**Exercise objective**.
Word for word, please restate the lines from the beginning of the data through the line in which "Te 9.193 4.699 8.889" appears.

**Data under study**.

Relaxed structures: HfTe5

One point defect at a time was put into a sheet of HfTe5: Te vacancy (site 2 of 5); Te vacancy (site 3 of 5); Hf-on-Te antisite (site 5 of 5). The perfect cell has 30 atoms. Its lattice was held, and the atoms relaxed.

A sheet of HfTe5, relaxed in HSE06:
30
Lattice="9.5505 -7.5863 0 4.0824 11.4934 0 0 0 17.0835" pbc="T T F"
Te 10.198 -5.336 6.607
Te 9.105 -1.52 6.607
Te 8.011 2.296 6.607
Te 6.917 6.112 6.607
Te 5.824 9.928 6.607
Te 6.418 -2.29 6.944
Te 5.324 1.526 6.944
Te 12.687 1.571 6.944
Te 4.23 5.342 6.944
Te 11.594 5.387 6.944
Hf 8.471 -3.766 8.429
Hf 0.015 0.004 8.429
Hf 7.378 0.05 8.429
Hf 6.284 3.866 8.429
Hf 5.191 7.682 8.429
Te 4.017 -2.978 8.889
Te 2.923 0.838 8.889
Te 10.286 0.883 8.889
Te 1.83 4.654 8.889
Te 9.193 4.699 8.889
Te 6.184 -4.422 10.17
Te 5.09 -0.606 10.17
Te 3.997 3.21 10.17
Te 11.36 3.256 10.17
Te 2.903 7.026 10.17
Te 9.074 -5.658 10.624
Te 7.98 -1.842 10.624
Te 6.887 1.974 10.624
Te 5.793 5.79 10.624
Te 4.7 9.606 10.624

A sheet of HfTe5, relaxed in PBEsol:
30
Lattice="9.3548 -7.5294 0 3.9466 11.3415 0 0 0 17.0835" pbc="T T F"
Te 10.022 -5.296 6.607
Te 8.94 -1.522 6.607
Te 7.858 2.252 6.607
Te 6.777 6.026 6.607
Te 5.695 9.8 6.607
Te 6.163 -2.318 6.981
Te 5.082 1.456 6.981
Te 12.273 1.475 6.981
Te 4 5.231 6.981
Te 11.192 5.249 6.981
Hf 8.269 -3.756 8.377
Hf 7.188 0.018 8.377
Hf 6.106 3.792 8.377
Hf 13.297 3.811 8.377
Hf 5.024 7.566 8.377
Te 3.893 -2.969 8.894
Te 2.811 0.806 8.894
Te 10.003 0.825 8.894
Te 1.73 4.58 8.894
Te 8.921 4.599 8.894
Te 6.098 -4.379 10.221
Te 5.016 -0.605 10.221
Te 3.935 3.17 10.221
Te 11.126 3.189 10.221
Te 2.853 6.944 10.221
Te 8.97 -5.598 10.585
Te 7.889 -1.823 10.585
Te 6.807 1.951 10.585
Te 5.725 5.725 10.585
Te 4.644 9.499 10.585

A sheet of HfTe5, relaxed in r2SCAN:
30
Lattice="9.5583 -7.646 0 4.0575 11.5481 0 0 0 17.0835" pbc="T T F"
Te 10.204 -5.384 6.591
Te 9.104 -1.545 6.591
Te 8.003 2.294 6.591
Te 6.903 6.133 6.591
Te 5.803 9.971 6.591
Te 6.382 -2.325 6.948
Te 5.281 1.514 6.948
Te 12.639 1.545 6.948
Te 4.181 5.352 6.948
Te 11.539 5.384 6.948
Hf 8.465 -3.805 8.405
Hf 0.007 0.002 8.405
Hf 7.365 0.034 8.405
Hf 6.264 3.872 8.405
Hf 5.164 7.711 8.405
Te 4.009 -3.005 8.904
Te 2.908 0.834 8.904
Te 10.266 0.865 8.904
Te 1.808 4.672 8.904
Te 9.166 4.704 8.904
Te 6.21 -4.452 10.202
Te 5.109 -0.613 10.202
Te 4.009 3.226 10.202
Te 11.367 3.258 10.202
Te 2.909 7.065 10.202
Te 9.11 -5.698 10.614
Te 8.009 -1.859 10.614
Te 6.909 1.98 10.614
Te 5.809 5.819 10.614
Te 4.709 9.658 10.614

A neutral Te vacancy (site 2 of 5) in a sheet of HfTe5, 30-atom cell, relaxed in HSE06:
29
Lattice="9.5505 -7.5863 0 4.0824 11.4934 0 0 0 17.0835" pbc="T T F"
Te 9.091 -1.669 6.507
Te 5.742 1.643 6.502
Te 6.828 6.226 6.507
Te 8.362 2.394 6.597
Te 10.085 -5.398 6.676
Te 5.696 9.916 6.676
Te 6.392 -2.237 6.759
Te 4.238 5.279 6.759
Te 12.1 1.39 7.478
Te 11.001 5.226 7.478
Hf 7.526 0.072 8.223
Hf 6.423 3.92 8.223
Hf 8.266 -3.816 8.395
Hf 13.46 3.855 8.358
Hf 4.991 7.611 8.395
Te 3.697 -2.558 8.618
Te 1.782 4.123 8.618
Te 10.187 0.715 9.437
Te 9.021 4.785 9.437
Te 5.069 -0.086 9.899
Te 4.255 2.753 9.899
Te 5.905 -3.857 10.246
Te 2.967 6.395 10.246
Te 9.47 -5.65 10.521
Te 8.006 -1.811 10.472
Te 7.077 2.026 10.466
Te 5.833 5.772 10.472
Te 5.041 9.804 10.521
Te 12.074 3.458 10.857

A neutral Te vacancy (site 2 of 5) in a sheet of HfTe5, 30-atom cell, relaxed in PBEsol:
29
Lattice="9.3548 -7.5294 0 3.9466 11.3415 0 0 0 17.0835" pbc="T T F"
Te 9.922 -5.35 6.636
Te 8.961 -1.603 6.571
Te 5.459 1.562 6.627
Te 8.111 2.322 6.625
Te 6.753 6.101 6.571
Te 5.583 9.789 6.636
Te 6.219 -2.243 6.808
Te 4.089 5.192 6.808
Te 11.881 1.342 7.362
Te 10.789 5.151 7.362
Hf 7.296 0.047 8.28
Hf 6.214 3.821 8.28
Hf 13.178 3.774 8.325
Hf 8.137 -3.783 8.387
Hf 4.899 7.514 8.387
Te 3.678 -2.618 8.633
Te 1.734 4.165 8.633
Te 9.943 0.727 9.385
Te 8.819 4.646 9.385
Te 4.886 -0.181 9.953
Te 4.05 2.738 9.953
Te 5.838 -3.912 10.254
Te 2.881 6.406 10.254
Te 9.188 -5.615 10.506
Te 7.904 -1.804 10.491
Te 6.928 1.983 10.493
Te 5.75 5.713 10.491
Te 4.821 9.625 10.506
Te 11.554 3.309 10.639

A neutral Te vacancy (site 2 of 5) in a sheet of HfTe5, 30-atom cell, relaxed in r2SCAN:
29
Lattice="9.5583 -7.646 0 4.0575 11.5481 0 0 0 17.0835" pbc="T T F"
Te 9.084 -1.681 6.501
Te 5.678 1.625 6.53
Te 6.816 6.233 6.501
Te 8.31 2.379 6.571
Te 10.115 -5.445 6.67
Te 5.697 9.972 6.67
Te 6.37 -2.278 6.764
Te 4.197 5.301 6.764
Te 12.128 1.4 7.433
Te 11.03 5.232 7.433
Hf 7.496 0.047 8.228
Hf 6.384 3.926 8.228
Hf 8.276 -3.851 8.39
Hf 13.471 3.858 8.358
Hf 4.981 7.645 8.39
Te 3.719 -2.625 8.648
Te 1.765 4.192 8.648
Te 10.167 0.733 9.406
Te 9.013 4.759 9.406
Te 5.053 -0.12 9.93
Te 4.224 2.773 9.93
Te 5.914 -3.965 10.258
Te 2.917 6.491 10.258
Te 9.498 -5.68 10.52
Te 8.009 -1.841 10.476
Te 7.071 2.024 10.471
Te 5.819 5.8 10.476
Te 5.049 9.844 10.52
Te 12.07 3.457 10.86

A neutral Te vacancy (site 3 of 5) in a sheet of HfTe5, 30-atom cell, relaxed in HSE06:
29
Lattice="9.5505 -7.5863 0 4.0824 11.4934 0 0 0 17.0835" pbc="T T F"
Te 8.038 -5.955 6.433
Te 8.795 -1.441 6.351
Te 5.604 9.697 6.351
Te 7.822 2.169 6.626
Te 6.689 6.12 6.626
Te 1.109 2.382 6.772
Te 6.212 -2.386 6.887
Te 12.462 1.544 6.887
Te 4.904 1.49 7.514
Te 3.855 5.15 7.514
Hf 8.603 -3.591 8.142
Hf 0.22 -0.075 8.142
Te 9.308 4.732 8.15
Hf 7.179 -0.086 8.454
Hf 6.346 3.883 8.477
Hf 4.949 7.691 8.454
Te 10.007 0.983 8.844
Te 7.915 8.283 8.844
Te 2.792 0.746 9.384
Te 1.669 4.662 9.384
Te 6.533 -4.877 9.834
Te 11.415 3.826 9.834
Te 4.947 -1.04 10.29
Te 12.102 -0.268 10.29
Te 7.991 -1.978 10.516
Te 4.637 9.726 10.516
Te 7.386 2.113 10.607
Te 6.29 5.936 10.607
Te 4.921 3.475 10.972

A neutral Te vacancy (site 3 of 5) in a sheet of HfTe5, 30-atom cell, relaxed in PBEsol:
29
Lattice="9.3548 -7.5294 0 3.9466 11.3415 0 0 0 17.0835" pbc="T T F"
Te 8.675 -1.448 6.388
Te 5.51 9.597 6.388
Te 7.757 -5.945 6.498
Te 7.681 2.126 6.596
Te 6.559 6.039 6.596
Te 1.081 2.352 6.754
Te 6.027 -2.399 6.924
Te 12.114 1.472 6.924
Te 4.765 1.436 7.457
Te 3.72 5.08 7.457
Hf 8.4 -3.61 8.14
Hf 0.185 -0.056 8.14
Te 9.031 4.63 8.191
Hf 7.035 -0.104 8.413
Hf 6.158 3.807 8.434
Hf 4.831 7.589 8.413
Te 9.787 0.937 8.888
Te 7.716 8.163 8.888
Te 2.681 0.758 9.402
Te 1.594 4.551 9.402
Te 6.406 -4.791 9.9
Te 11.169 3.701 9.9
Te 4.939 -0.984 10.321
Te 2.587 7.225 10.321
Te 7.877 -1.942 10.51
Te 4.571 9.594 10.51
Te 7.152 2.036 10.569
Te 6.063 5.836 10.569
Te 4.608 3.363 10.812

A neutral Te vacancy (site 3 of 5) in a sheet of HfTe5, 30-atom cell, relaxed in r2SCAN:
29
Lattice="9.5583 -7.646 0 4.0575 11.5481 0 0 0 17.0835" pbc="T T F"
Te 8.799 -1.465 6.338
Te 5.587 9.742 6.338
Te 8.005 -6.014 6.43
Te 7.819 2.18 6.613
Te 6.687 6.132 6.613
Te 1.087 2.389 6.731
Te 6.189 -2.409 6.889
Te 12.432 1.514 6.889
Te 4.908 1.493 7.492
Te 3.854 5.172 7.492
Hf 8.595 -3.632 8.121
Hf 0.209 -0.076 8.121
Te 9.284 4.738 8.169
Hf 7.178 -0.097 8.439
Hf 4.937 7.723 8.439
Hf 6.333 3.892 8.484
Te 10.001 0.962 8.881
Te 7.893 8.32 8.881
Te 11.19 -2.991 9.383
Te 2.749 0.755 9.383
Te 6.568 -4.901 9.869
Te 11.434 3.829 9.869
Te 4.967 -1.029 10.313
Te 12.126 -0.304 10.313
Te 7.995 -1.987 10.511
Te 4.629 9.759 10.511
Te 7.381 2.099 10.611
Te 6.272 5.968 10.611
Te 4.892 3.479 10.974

**Written solution**.
Relaxed structures: HfTe5

One point defect at a time was put into a sheet of HfTe5: Te vacancy (site 2 of 5); Te vacancy (site 3 of 5); Hf-on-Te antisite (site 5 of 5). The perfect cell has 30 atoms. Its lattice was held, and the atoms relaxed.

A sheet of HfTe5, relaxed in HSE06:
30
Lattice="9.5505 -7.5863 0 4.0824 11.4934 0 0 0 17.0835" pbc="T T F"
Te 10.198 -5.336 6.607
Te 9.105 -1.52 6.607
Te 8.011 2.296 6.607
Te 6.917 6.112 6.607
Te 5.824 9.928 6.607
Te 6.418 -2.29 6.944
Te 5.324 1.526 6.944
Te 12.687 1.571 6.944
Te 4.23 5.342 6.944
Te 11.594 5.387 6.944
Hf 8.471 -3.766 8.429
Hf 0.015 0.004 8.429
Hf 7.378 0.05 8.429
Hf 6.284 3.866 8.429
Hf 5.191 7.682 8.429
Te 4.017 -2.978 8.889
Te 2.923 0.838 8.889
Te 10.286 0.883 8.889
Te 1.83 4.654 8.889
Te 9.193 4.699 8.889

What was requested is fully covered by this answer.